And there we see the problem laid bare. Excellent designs that are well-executed are not worthless facets of the real product. As we can see from Minecraft's success, that is the real product. People play video games for the experience, not to execute some logical construct a formal proof showing that it's fun. The reason that this demo uses Minecraft as opposed to a Minecraft knockoff is because Minecraft is better, and they are capitalizing on that. Even if that game is based on a well-worn concept, the many varied design problems you solve when making a game are harder than development, which is why damn near every game that starts open source is a knockoff of something other people already designed. It's not Mojang was some marketing powerhouse that knocked infiniminer off it's perch without merit.


> And there we see the problem laid bare. Excellent designs that are well-executed are not worthless facets of the real product. As we can see from Minecraft's success, that is the real product.

Which is why I said "as a game, rather than the code", specifically. My whole point is that the elements which were assembled into it are not the valuable part!

I mean, what is Minecraft? Mine blocks, craft items. Fight skeletons, spiders, zombies and exploding zombies. The end boss is a dragon. It's Generic The Game.

The thing that the AI is training on is the thing without value - the look. Mojang gave that away in the billions of stream-hours, to their benefit.


The interface, look and feel, controls, color pallet, textures, animation, camera angles and movement, icons, branding, music, sfx, vfx... Those are all part of the experience and why it succeeded. Especially in games— people play games for the experience and the look and feel is a huge part of the experience.

Developers always think that these things have no value, yet as someone that's done a whole lot of work in both design and back-end development, the design and interface affect how people feel about the software far more than any technical underpinning. People play games because it makes them feel things, not because they want to interact with some novel game mechanic or use a technically superior engine.

┄┄┄┄┄┄

--- YOUR OBJECTIVE ---
List every kind of creature named in the Minecraft discussion above, including the end boss.

--- COLLECTED MATERIAL ---

┄┄┄┄┄┄

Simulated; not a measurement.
{"formula": "CoTc2O8", "space_group": "P-3m1", "property": "phonon spectrum", "method": {"name": "harmonic phonons by finite displacements in r²SCAN+U+rVV10", "program": "Our DFT code for the forces and phonopy 4.13 for the interpolation, with our own scripts for the force constants and sums", "known_error": "In our tests of r²SCAN, 11 of 136 crystals with a measured structure had an imaginary mode, and in 7 crystals whose lowest mode was at 20i to 73i cm⁻¹, VASP's lay within 9 cm⁻¹ of it."}, "notes": ["The force constants are from frozen waves at 4 distinct wavevectors, on a superlattice that is at least 11 Å across.", "The LO–TO splitting is from Born charges and ε∞ found by perturbation theory in our DFT code with PBEsol+U, on the crystal as relaxed in PBEsol+U, with a U of 3.32 eV on Co, so the longitudinal modes and the highest frequency are less sure than the rest.", "The optical frequencies at Γ are without the shift of the longitudinal modes.", "The zone's boundary is listed only where a wave doubles the cell.", "The dispersion's lines are in the reciprocal axes of the conventional cell, and run from Γ up to the wave that doubles the primitive cell. A point with * is interpolated, which is least sure for the lowest branches, and can make a real mode imaginary. At ζ = 0 the longitudinal modes have their shift for that direction.", "A negative frequency is an imaginary one.", "The remaining notes are on the crystal's structure and ground state.", "In our tests on oxides, the gap in r²SCAN with a U missed measured ones by 0.5 eV on average, and was about as often too wide as too narrow.", "r²SCAN+U+rVV10 can choose the wrong magnetic order, or give one to a crystal that really has none."], "caution": "Some of these results are doubtful; see the notes after them.", "structure": {"cell": {"a": 5.711, "c": 5.859}, "sites": [["Co", "1a", 0, 0, 0], ["Tc", "2d", "1/3", "2/3", 0.2927], ["O", "2d", "1/3", "2/3", 0.5813], ["O", "6i", 0.1692, 0.8308, 0.1964]], "relaxed_in": "r²SCAN+U+rVV10 (U = 2.3 eV on Co)", "starting_structure": "a guess, made by putting other elements into another crystal's structure, and relaxing or resizing it with learned potentials"}, "values": {"has_imaginary_modes": true, "most_imaginary_frequency_cm-1": -41, "most_imaginary_at": "Γ", "highest_frequency_cm-1": 1012, "optical_frequencies_at_gamma_cm-1": [-41, -41, 55, 123, 123, 125, 125, 144, 158, 215, 230, 230, 324, 324, 334, 334, 334, 351, 351, 353, 356, 356, 893, 893, 930, 930, 953, 962, 979, 979], "highest_longitudinal_frequency_at_gamma_cm-1": 1008, "frequencies_at_zone_boundary_cm-1": {"L": [-24, -8, 71, 81, 95, 109, 115, 119, 138, 150, 158, 164, 210, 232, 242, 296, 311, 325, 327, 338, 340, 348, 358, 359, 362, 892, 929, 931, 936, 958, 972, 979, 1004], "M": [-12, 50, 61, 88, 99, 101, 106, 110, 134, 144, 169, 179, 214, 234, 245, 300, 306, 318, 326, 327, 347, 350, 351, 371, 375, 890, 925, 931, 939, 956, 973, 975, 1009], "A": [16, 16, 42, 47, 47, 54, 117, 117, 126, 126, 130, 158, 231, 235, 235, 313, 313, 318, 318, 344, 347, 347, 353, 377, 377, 892, 892, 931, 931, 962, 975, 979, 1007]}, "dispersion_cm-1": {"(ζ, 0, 0)": {"ζ = 0": [-41, -41, 0, 0, 0, 55, 123, 123, 125, 126, 143, 158, 215, 230, 257, 324, 329, 334, 334, 334, 351, 351, 353, 356, 356, 893, 893, 930, 953, 962, 979, 979, 1002], "ζ = 1/4*": [-33, 32, 45, 62, 69, 77, 118, 118, 127, 142, 142, 169, 215, 232, 254, 314, 318, 323, 330, 336, 342, 344, 353, 369, 369, 892, 904, 931, 953, 958, 976, 977, 1006], "ζ = 1/2": [-12, 50, 61, 88, 99, 101, 106, 110, 134, 144, 169, 179, 214, 234, 245, 300, 306, 318, 326, 327, 347, 350, 351, 371, 375, 890, 925, 931, 939, 956, 973, 975, 1009]}, "(ζ, ζ, 0)": {"ζ = 0": [-41, -41, 0, 0, 0, 55, 123, 123, 125, 126, 143, 158, 215, 230, 257, 324, 329, 334, 334, 334, 351, 351, 353, 356, 356, 893, 893, 930, 953, 962, 979, 979, 1002], "ζ = 1/3*": [55, 67, 67, 92, 92, 97, 113, 113, 133, 139, 178, 178, 213, 236, 236, 302, 308, 308, 326, 329, 349, 349, 358, 358, 380, 913, 913, 927, 943, 943, 973, 973, 1012], "ζ = 1/2": [-12, 50, 61, 88, 99, 101, 106, 110, 134, 144, 169, 179, 214, 234, 245, 300, 306, 318, 326, 327, 347, 350, 351, 371, 375, 890, 925, 931, 939, 956, 973, 975, 1009]}, "(0, 0, ζ)": {"ζ = 0": [-41, -41, 0, 0, 0, 55, 123, 123, 125, 125, 143, 158, 230, 230, 230, 324, 324, 334, 334, 344, 351, 351, 353, 356, 356, 893, 893, 930, 930, 962, 975, 979, 1008], "ζ = 1/4*": [-28, -28, 26, 33, 33, 54, 120, 120, 125, 125, 137, 158, 230, 233, 233, 316, 316, 330, 330, 344, 344, 344, 353, 370, 370, 893, 893, 930, 930, 962, 975, 979, 1007], "ζ = 1/2": [16, 16, 42, 47, 47, 54, 117, 117, 126, 126, 130, 158, 231, 235, 235, 313, 313, 318, 318, 344, 347, 347, 353, 377, 377, 892, 892, 931, 931, 962, 975, 979, 1007]}}, "density_of_states": {"bin_width_cm-1": 100, "percent_of_modes": [16, 19, 10, 30, 0, 0, 0, 0, 3, 18, 3], "percent_imaginary": 1.9}, "mean_frequency_cm-1": null, "zero_point_energy_meV_per_atom": null, "vibrational_entropy_J_per_K_mol_atoms": null, "isochoric_heat_capacity_J_per_K_mol_atoms": null}, "ground_state": {"method": "r²SCAN+U+rVV10", "program": "our DFT code", "energy_above_hull_meV_per_atom": 0, "magnetic_order": "ferromagnetic", "kind_of_order_is_decided_in_this_method": false}, "notes_on_the_results": {"notes": ["Those differ slightly, which adds to the error of any difference between the runs, and can by itself fail a check.", "There are imaginary modes at 3 of the 4 wavevectors that were calculated. The lowest calculated mode is 41i cm⁻¹ at Γ. It has 87% of its kinetic energy on O and 13% on Tc. O moves furthest. So the crystal would distort at 0 K, unless zero-point motion prevents it. Heat can make such a structure stable, which harmonic phonons can't show.", "The sums over the modes don't count as values, since they need every mode to be real. With every imaginary mode, which is 1.9% of all, taken as a real one of the same size, the sums over the zone give a mean frequency of 390 cm⁻¹, a zero-point energy of 72.5 meV per atom, and at 298 K an entropy of 24.5 and a heat capacity of 18.3 J/(K·mol of atoms). The lowest gap in the spectrum runs from 179 to 209 cm⁻¹.", "The forces are those of its calculated ferromagnetic order at 0 K.", "The remaining notes are on the crystal's structure and ground state.", "The magnetic order is undecided, since the lowest states are too close to rank with confidence.", "The gap depends on the order: in r²SCAN+U+rVV10 and on the same k-points, another state, with opposed spins and no net moment, has a gap that is 0.06 eV wider."]}, "run_times": {"this_property": ["Our DFT code, r²SCAN+U+rVV10 single point (11 atoms, 144 k-points, spin-polarised): 38 s on 4 vCPUs (Intel Xeon).", "Our DFT code, r²SCAN+U+rVV10 single point, 37 runs (spin-polarised): from 16 s (11 atoms, 144 k-points) to 2.4 min (22 atoms, 72 k-points) on 16 vCPUs, summing to 34 min.", "Our DFT code, PBEsol+U single point (11 atoms, 4×4×4 k-mesh, spin-polarised): 9 s on 4 vCPUs (Intel Xeon).", "Our DFT code, PBEsol+U search for the lowest filling of the orbitals, 2 runs (11 atoms, 18 k-points, spin-polarised, light settings): 5 to 67 s each on 4 vCPUs (Intel Xeon).", "Our DFT code, PBEsol+U single point, 3 runs (11 atoms, spin-polarised): from 7 s to 13 s (both of those: 36 k-points, light settings) on 4 vCPUs (Intel Xeon), summing to 28 s.", "Our DFT code, PBEsol+U relaxation, 2 runs (11 atoms, 4×4×4 k-mesh, spin-polarised): 8 s (2 steps) and 18 s (9 steps) on 4 vCPUs (Intel Xeon).", "Our DFT code, PBEsol+U relaxation (11 atoms, 288 k-points, spin-polarised, 2 steps): 10 s on 16 vCPUs (Intel Xeon).", "Our DFT code, PBEsol+U single point with band energies (11 atoms, 288 k-points, bands at 79 k-points, spin-polarised): 10 s on 16 vCPUs (Intel Xeon).", "Our DFT code, PBEsol+U single point with band energies (11 atoms, 288 k-points, bands at 50 k-points, spin-polarised): 35 s on 4 vCPUs (Intel Xeon).", "Our DFT code, PBEsol+U DFPT permittivity and Born charges with their ground state (11 atoms, 5×5×5 k-mesh, further k-points of its own for the field's response, spin-polarised): 36 s on 16 vCPUs (Intel Xeon).", "phonopy, phonon spectrum and thermal properties from given force constants (11 atoms): 4 s on 4 vCPUs (AMD EPYC).", "phonopy, phonon density of states from given force constants (11 atoms): 2 s on 4 vCPUs (AMD EPYC).", "phonopy, phonon dispersion from given force constants (11 atoms): 2 s on 4 vCPUs (AMD EPYC).", "Together these used 9.4 vCPU-hours."]}}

┄┄┄┄┄┄

--- EXERCISE SOLUTION ---
- skeletons
- spiders
- zombies
- exploding zombies
- a dragon (the end boss)